**WHAT THIS TASK INVOLVES**
List every earlier court case that the court opinion on the fork-lift truck accident cites by name, giving the names of both parties and the year of each.

**DOCUMENT PASSAGE**
********************

Harold F. MEENCH, Jr.

The opinion of the court was delivered by: MASTERSON

 Plaintiff's complaint in this action charges the defendant, hereinafter referred to as Raymond, with negligent manufacture and design of a fork-lift truck. The accident resulting from the alleged negligence occurred on July 28, 1964, in Pennsylvania, while the plaintiff was operating the truck. The subject-matter jurisdiction of this Court has been properly invoked pursuant to Title 28 U.S.C.A. § 1332. The federal venue requirements also have been complied with in accordance with Title 28 U.S.C.A. § 1391(a).

 The defendant moves for summary judgment on the ground that service of process was improper because this court lacks personal jurisdiction over the defendant. It is proper to consider such a motion, when based upon an allegation of a lack of personal jurisdiction, as a motion to dismiss. Cf. Navios Corp. v. National Maritime Union of America, 236 F. Supp. 657, 659 (E.D.Pa., 1964); also, see generally, Moore, Federal Practice, Volume 6, P56.03, pp. 2054, 2055. Plaintiff contends that this Court has personal jurisdiction over Raymond either on the basis of the latter's own entry into Pennsylvania and/or on the basis of its presence here through the person of its alleged agent, F. J. Schindler Co., hereinafter referred to as Schindler, which has its principal place of business in Philadelphia. For reasons discussed below, this Court has concluded that it does not have personal jurisdiction over the defendant. The Court has decided, however, that it will not unconditionally dismiss the action but rather will withhold dismissal for ten days to permit the plaintiff to file a motion to transfer pursuant to Title 28 U.S.C.A. § 1404(a).

 Since this is a diversity action the defendant's amenability to suit here is determined in accordance with the law of Pennsylvania. See, Rachelson v. E. I. duPont deNemours and Co., 257 F. Supp. 257, 258 (E.D.Pa., 1966); Arrowsmith v. United Press International, 320 F.2d 219, 221-224, 6 A.L.R.3d 1072 (C.A. 2, 1963); and, generally Moore, Federal Practice, Volume 2, P4.25(7), pp. 1176-1183, and p. 33 in Supplement. The law relevant to disposition of the case is Pennsylvania Business Corporation Law, Pa.Stat.Ann. Title 15 § 2852-1011, subdivisions B & C, 15 P.S. § 2011. *fn1" As authorized by Rule 4(d)(7) of the Federal Rules of Civil Procedure, the plaintiff served the defendant-corporation pursuant to this statute by serving his complaint upon the Secretary of the Commonwealth and sending a copy of the complaint to the premises of the F. J. Schindler Co. The issue to be decided now is thus the narrow one of whether the defendant's activities in Pennsylvania were such as to satisfy Pennsylvania's statutory standard of "doing business". *fn2"

********************

**RAW DATA**

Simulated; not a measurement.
{"formula": "Ra2InO3F", "space_group": "P4/nmm", "property": "spin–orbit splittings at the band edges", "method": {"name": "r²SCAN with spin–orbit coupling", "program": "dft", "known_error": "In our tests on 11 semiconductors with no atom heavier than tellurium, r²SCAN's split-off energies were typically 5% under the measured ones (in Carrier and Wei, arXiv:cond-mat/0403409), while its gaps are usually too narrow, and its spin splittings have had only one test against measurement (Sakano et al., arXiv:1205.3005)."}, "notes": ["The bands, and so the gap, were made self-consistent with spin–orbit coupling, with no atom moved.", "The crystal has an inversion, which with time reversal keeps every level twofold, so no band's spins are split.", "Coordinates of k are in the reciprocal axes of the conventional cell.", "The remaining notes are on the crystal's structure and ground state.", "Nearly all the compounds of Ra from which the hull is built are copies of like elements' compounds, so a missing competing phase is likelier than usual.", "The gap of an oxide of Zn, Cd, In or tetravalent Sn in r²SCAN is often half the real one."], "values": {"r²SCAN_gap_without_the_coupling_eV": 2.44, "r²SCAN_gap_with_the_coupling_eV": 2.44, "valence_top_at": "near k = (0.5, 0.5, 0.14)", "conduction_bottom_at": "Γ", "valence_spin_splitting_meV": 0, "valence_spin_splitting_coefficient_α_eV_Å": 0, "conduction_spin_splitting_meV": 0, "conduction_spin_splitting_coefficient_α_eV_Å": 0}, "structure": {"origin_choice": 2, "cell": {"a": 4.224, "c": 14.413}, "sites": [["Ra", "2c", 0.25, 0.25, 0.1024], ["Ra", "2c", 0.25, 0.25, 0.3804], ["In", "2c", 0.25, 0.25, 0.7674], ["O", "2c", 0.25, 0.25, 0.9141], ["O", "4f", 0.75, 0.25, 0.2571], ["F", "2c", 0.25, 0.25, 0.5782]], "relaxed_in": "r²SCAN", "starting_structure": "a guess, made by putting other elements into another crystal's structure, with its cell estimated from like compounds, by learned potentials and a fit to DFT's volumes"}, "ground_state": {"method": "r²SCAN", "program": "dft", "energy_above_hull_meV_per_atom": 0, "magnetic_order": "none"}, "notes_on_the_results": {"notes": ["Without the coupling, neither edge is a threefold level that lies clear of the other bands, so no split-off energy is given."]}, "run_times": {"this_property": ["r²SCAN+SOC single point with band energies (14 atoms, 32 k-points, with a search for the band edges over many further k-points): 6.0 min on 16 vCPUs (Intel Xeon)."]}}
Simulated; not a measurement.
{"formula": "HfVB4", "space_group": "Immm", "property": "relaxed structure and formation energy", "method": {"name": "r²SCAN", "program": "dft", "known_error": "On magnetic metals in our tests, it missed measured formation enthalpies by 0.08 eV per atom and volumes by 2% on average. Its competing phases and elements may have used any of our builds. Put on one zero, their energies agreed within 0.13 meV per atom in nine of ten, but about one magnetic run in fifty ended in another state."}, "notes": ["A learned potential took the relaxation's first steps, and DFT finished it. No distortion of lower symmetry was looked for, except any that an order of spins or orbitals brings, so the crystal may be unstable against one.", "The values with spin–orbit coupling rest on a further run, with no atom moved and the spins started along c. All the others leave it out.", "The hull is built from a list of measured and predicted phases of these elements, in the same method. Most of those were relaxed by a learned potential and then loosely by DFT, which in a few left the potential's cell as it was.", "In our tests the cohesive energies of 22 transition metals missed by 0.4 eV per atom on average, and a compound carries its elements' errors in proportion.", "The states at the Fermi level are averaged over about 0.1 eV.", "The formation energy is relative to hcp Hf, bcc V and α-rhombohedral B.", "r²SCAN can give a metal moments that are too large, or that the real one lacks, and can choose the wrong order."], "caution": "Some of these results are doubtful; see the notes after them.", "values": {"formation_energy_eV_per_atom": -0.845, "energy_above_hull_meV_per_atom": 77, "cohesive_energy_eV_per_atom": 6.81, "band_gap_eV": 0.0, "states_at_fermi_level_per_eV_per_atom": 0.26, "unenhanced_sommerfeld_coefficient_mJ_per_K2_per_mol_of_atoms": 0.62, "density_g_per_cm3": 8.42, "volume_Å3_per_atom": 8.96, "magnetic_order": "ferromagnetic", "kind_of_order_is_decided_in_this_method": true, "net_moment_μB_per_formula_unit": 0.7, "formation_energy_with_spin_orbit_eV_per_atom": -0.846, "band_gap_with_spin_orbit_eV": 0.0, "states_at_fermi_level_with_spin_orbit_per_eV_per_atom": 0.26, "dimensions_of_bonding": 3, "is_polar": false, "nearest_neighbours_Å": {"B–B": 1.76, "Hf–B": 2.41, "V–B": 2.41}, "neighbours": {"Hf": "12 B (4 at 2.41 and 8 at 2.43 Å), 6 V (4 at 3.06 and 2 at 3.31 Å) and 2 Hf at 3.07 Å", "V": "12 B (8 at 2.41 and 4 at 2.43 Å), 6 Hf (4 at 3.06 and 2 at 3.31 Å) and 2 V at 3.07 Å", "B": "3 B (1 at 1.76 and 2 at 1.77 Å), 3 Hf (1 at 2.41 and 2 at 2.43 Å) and 3 V (2 at 2.41 and 1 at 2.43 Å)"}, "lowest_mixture_of_other_formulas": [{"formula": "HfB2", "space_group": "P6/mmm", "share_of_atoms": 0.5, "formation_energy_eV_per_atom": -1.07, "structure_is_from": "the Materials Project"}, {"formula": "VB2", "space_group": "P6/mmm", "share_of_atoms": 0.5, "formation_energy_eV_per_atom": -0.774, "structure_is_from": "the Materials Project"}], "energy_above_that_mixture_meV_per_atom": 77}, "structure": {"cell": {"a": 3.069, "b": 5.288, "c": 6.627}, "sites": [["Hf", "2a", 0, 0, 0], ["V", "2c", 0.5, 0.5, 0], ["B", "8l", 0, 0.334, 0.2478]], "relaxed_in": "r²SCAN", "before_relaxation": {"source": "a calculated one from the Open Quantum Materials Database", "space_group": "Immm", "cell": {"a": 3.076, "b": 5.307, "c": 6.589}, "sites": [["Hf", "2a", 0, 0, 0], ["V", "2c", 0.5, 0.5, 0], ["B", "8l", 0, 0.3342, 0.2479]]}}, "notes_on_the_results": {"notes": ["Another structure of this formula, one built by analogy with a form of HfTaB₄, in space group P6/mmm, lies 36 meV per atom below the crystal. That structure has a formation energy of −0.881 eV per atom and 8.8 Å³ per atom, and is listed with 6 atoms in its primitive cell. On its own mesh of k-points, that structure's gap is zero in r²SCAN.", "The relaxed crystal is itself among the listed phases, one built by analogy with a form of HfNbB₄.", "Its electrons could fill whole bands, but these overlap the next by at least 1.82 eV."]}, "run_times": {"relaxation_and_ground_state": ["The learned potential PET-OMat, first guess at the structure, which DFT may not use (6 atoms): 11 s on 4 vCPUs (Intel Xeon).", "r²SCAN single point, 8 runs: from 5 s (6 atoms, 576 k-points, light settings) to 18 s (6 atoms, 1,728 k-points, spin-polarised) on 4 vCPUs (Intel Xeon), summing to 79 s.", "r²SCAN single point, 9 runs (spin-polarised): from 5 s (12 atoms, 288 k-points, light settings) to 60 s (24 atoms, 384 k-points) on 16 vCPUs, summing to 3.7 min.", "r²SCAN relaxation, 7 runs (spin-polarised): from 7 s (6 atoms, 720 k-points, 7 steps) to 90 s (24 atoms, 384 k-points, 5 steps) on 16 vCPUs (Intel Xeon), summing to 4.8 min.", "r²SCAN single point (12 atoms, 384 k-points, spin-polarised, light settings): 27 s on 16 vCPUs (Intel Xeon).", "r²SCAN single point with band energies (6 atoms, 2,048 k-points, bands at 645 k-points, spin-polarised): 12 s on 16 vCPUs (Intel Xeon).", "r²SCAN single point with density of states (6 atoms, 360 k-points, 2,880-point k-mesh for the density of states, spin-polarised): 7 s on 16 vCPUs (AMD EPYC).", "r²SCAN+SOC single point with density of states (6 atoms, 360 k-points, 2,880-point k-mesh for the density of states): 25 s on 16 vCPUs (Intel Xeon).", "Together these used 2.7 vCPU-hours."]}}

********************

**ANSWER**
- Navios Corp. v. National Maritime Union of America (1964)
- Rachelson v. E. I. duPont deNemours and Co. (1966)
- Arrowsmith v. United Press International (1963)